Back to news
Student protest: vibrant and alive in 2018
By Lucy Pegg
Students and protest often seem synonymous. From the Parisian barricades of the 1968 French riots to the British tuition fee demonstrations in 2010, students have never been ones to keep quiet when they’re angry. And though the establishment may like to brand the young as apathetic, recent years have proven this tradition of political activism lives on. Students have again and again stood up for their rights, beliefs and futures.
If you attend one of the sixty-four universities at which staff from the University and College Union (UCU) are striking, there’s a good chance you or your peers are engaged in acts of protest right now. Many students are standing in solidarity with their lecturers, who are challenging proposed changes to their pension schemes which could see their future pension payouts dramatically cut. Some students are simply not attending their lecturers – others are engaged in direct action. At UCL, Sussex, Southampton, Liverpool, Reading, Bristol, Bath, Leicester and Exeter, students have occupied university buildings in the hope of pressuring senior university management to publicly support the UCU strikes and put pressure on Universities UK to reach a deal with the union. Countless campuses have also seen students supporting staff on picket lines, organising local marches, or organising “teach outs” on issues which surround UCU pensions. To put even more pressure on universities, some students are demanding compensation from their universities for the contact hours they’ve missed due to the industrial action, with over 70,000 having signed petitions sent to a number of institutions. Currently only King’s College London have implied they may offer reimbursements to students, but around thirty institutions have now called for a rethink of the pension changes.
The UCU strikes may be at the centre of student politics now, but high rent prices for poor accommodation are also a hot topic of student activism. Unaffordable rent in many cities is a problem to which rent strikes seem increasingly to be an effective solution; from King’s College London to Liverpool, rent strikes – or even just the threat of a rent strike – is proving to be a winning tactic, far more than marches or petitions. Three years of action at UCL resulted in pledges from the university amounting to £1.5 million of bursaries and rent cuts, whilst just four days of rent striking at Sussex resulted in £64,000 of compensation for poor quality of housing. ‘Cut the Rent’ campaign groups now exist at campuses across the country, calling for universities to provide accessible rent prices and safe living conditions for their students. The mouldy, possibly pest-infested student house may be a cliché, but that doesn’t mean it needs to be your everyday life.

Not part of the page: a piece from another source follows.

According to r2SCAN with spin–orbit coupling, positive charge carriers (holes) in Ca₂P₂S₆ (P2₁/c) has a Seebeck coefficient at 300 K (doping 1e+18 per cm³) of 700 μV/K, a Seebeck coefficient at 300 K (doping 1e+19 per cm³) of 502 μV/K, a Seebeck coefficient at 300 K (doping 1e+20 per cm³) of 305 μV/K and a Seebeck coefficient at 300 K (doping 1e+21 per cm³) of 122 μV/K. At the r2SCAN with spin–orbit coupling level, positive charge carriers (holes) in Mg(H₂PO₄)₂·4H₂O (P1̄) (remark: The holes are so heavy that they may hop rather than move in bands, which the calculation assumes) shows a Seebeck coefficient at 300 K (doping 1e+18 per cm³) of 737 μV/K, a Seebeck coefficient at 300 K (doping 1e+19 per cm³) of 538 μV/K, a Seebeck coefficient at 300 K (doping 1e+20 per cm³) of 339 μV/K and a Seebeck coefficient at 300 K (doping 1e+21 per cm³) of 131 μV/K. At the DFT-r2SCAN level, CaGaO(BO₃) (Ccc2) (at 300 kelvin) shows a frequency below which heat is carried (50%) of 51 cm-1 and a frequency below which heat is carried (90%) of 151 cm-1. According to DFT-r2SCAN, Ag₂HgGeSeS₃ (Cm) has a highest polar longitudinal frequency of 384 cm-1. At the HSE06 with spin–orbit coupling level, positive charge carriers (holes) in SrLaMgNbO₆ (I4̄) shows a Seebeck coefficient at 900 K (doping 1e+18 per cm³) of 863 μV/K, a Seebeck coefficient at 900 K (doping 1e+19 per cm³) of 664 μV/K, a Seebeck coefficient at 900 K (doping 1e+20 per cm³) of 466 μV/K and a Seebeck coefficient at 900 K (doping 1e+21 per cm³) of 270 μV/K. At the DFT-PBEsol level, CrPdPt2 (P4/mmm) shows a phonon-limited resistivity at 300 K of 17.0 μΩ cm. At the r2SCAN with spin–orbit coupling level, holes in Sr4CaO5 (I4/m) shows a Seebeck coefficient at 600 K (doping 1e+18 per cm³) of 837 μV/K, a Seebeck coefficient at 600 K (doping 1e+19 per cm³) of 639 μV/K, a Seebeck coefficient at 600 K (doping 1e+20 per cm³) of 442 μV/K and a Seebeck coefficient at 600 K (doping 1e+21 per cm³) of 253 μV/K. According to DFT-r2SCAN, Hf₃Ni₄Bi₂Sb₂ (I4̄2m) has a mean on site force constant (Hf) of 190 N/m, a mean on site force constant (Ni) of 147 N/m, a mean on site force constant (Bi) of 159 N/m and a mean on site force constant (Sb) of 176 N/m. At the DFT-r2SCAN level, the 3d core orbital of germanium in Ga₂GeO₅ (Pnnm) (reference: germanium, in space group 227) shows a binding energy from the valence band top of 28.84 eV, a binding energy shift of -0.52 eV, an initial state part of the shift of -1.79 eV and a screening part of the shift of 1.27 eV. At the DFT-r2SCAN level, Rh₂(SeO₃)₃ (P6₃/m) shows an electron Frohlich coupling of 1.63, an electron polaron binding of 114 meV, an electron polaron mass of 3.9 m_e and a mean longitudinal polar phonon of 68 meV. At the DFT-r2SCAN level, γ-BaAlF₅ (remark: signs depend on the cell's orientation) shows a Pockels coefficient (r12) of 1.86 pm/V, a Pockels coefficient (r61) of 1.43 pm/V, a Pockels coefficient (r32) of -0.88 pm/V, a Pockels coefficient (r22) of -0.32 pm/V, a Pockels coefficient (r43) of 0.13 pm/V and a Pockels coefficient (r63) of 0.07 pm/V. According to r2SCAN with spin–orbit coupling, holes in 2H-PbI2 (P-3m1) has a Seebeck coefficient at 600 K (doping 1e+18 per cm³) of 670 μV/K, a Seebeck coefficient at 600 K (doping 1e+19 per cm³) of 474 μV/K, a Seebeck coefficient at 600 K (doping 1e+20 per cm³) of 292 μV/K and a Seebeck coefficient at 600 K (doping 1e+21 per cm³) of 143 μV/K.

Whilst student debt remains sky high, calls for free education will of course continue to issue from universities. Though recent protests haven’t quite reached the magnitude of the 2010 demonstrations against the introduction of £9,000 tuition fees, students are still calling for free education to be funded through taxing the rich. Following the tuition fee cap rising to £9,250, thousands once again took to the streets of London to call for universal living grants and the abolishment of tuition fees. In fact, with Jeremy Corbyn – a free education supporter - a potential Prime Minister of the future, perhaps eight years of protest could soon be vindicated with a success for the #FreeEd movement.
Student protest isn’t just confined to campus politics or purely “student” issues though. The Fossil Free movement, which campaigns for institutions and corporations to divest their financial assets from fossil fuel companies, has found huge support on university campuses. Sixty-one universities are now committed to divestment, a landmark achieved through creative grassroots protest; whether its Cardiff students chalking slogans outside their school’s main entrance this week or UCL activists staging a Halloween die-in, students have kept up pressure upon university executives in order to protect our ailing planet. Following news of an epidemic at UK universities, as well as the broader #MeToo movement, students have used protest to raise awareness and demand action on sexual assault too. Kent students have launched ‘We’ve Had Enough’, challenging the students’ union and university to better protect students from sexual assault, whilst the Feminist Society at Roehampton has hung underwear emblazoned with quotes from rape survivors across campus in a bid for better resources for victims.
The plethora of student actions taking place across the UK proves that if you’ve got an issue you’re angry about its worth starting a campaign. Whether you keep it low key with petitions and letter writing, or get avant-garde with a creative piece of protest art, its clear the traditional student appetite for protest is still vibrant, bold, and effective.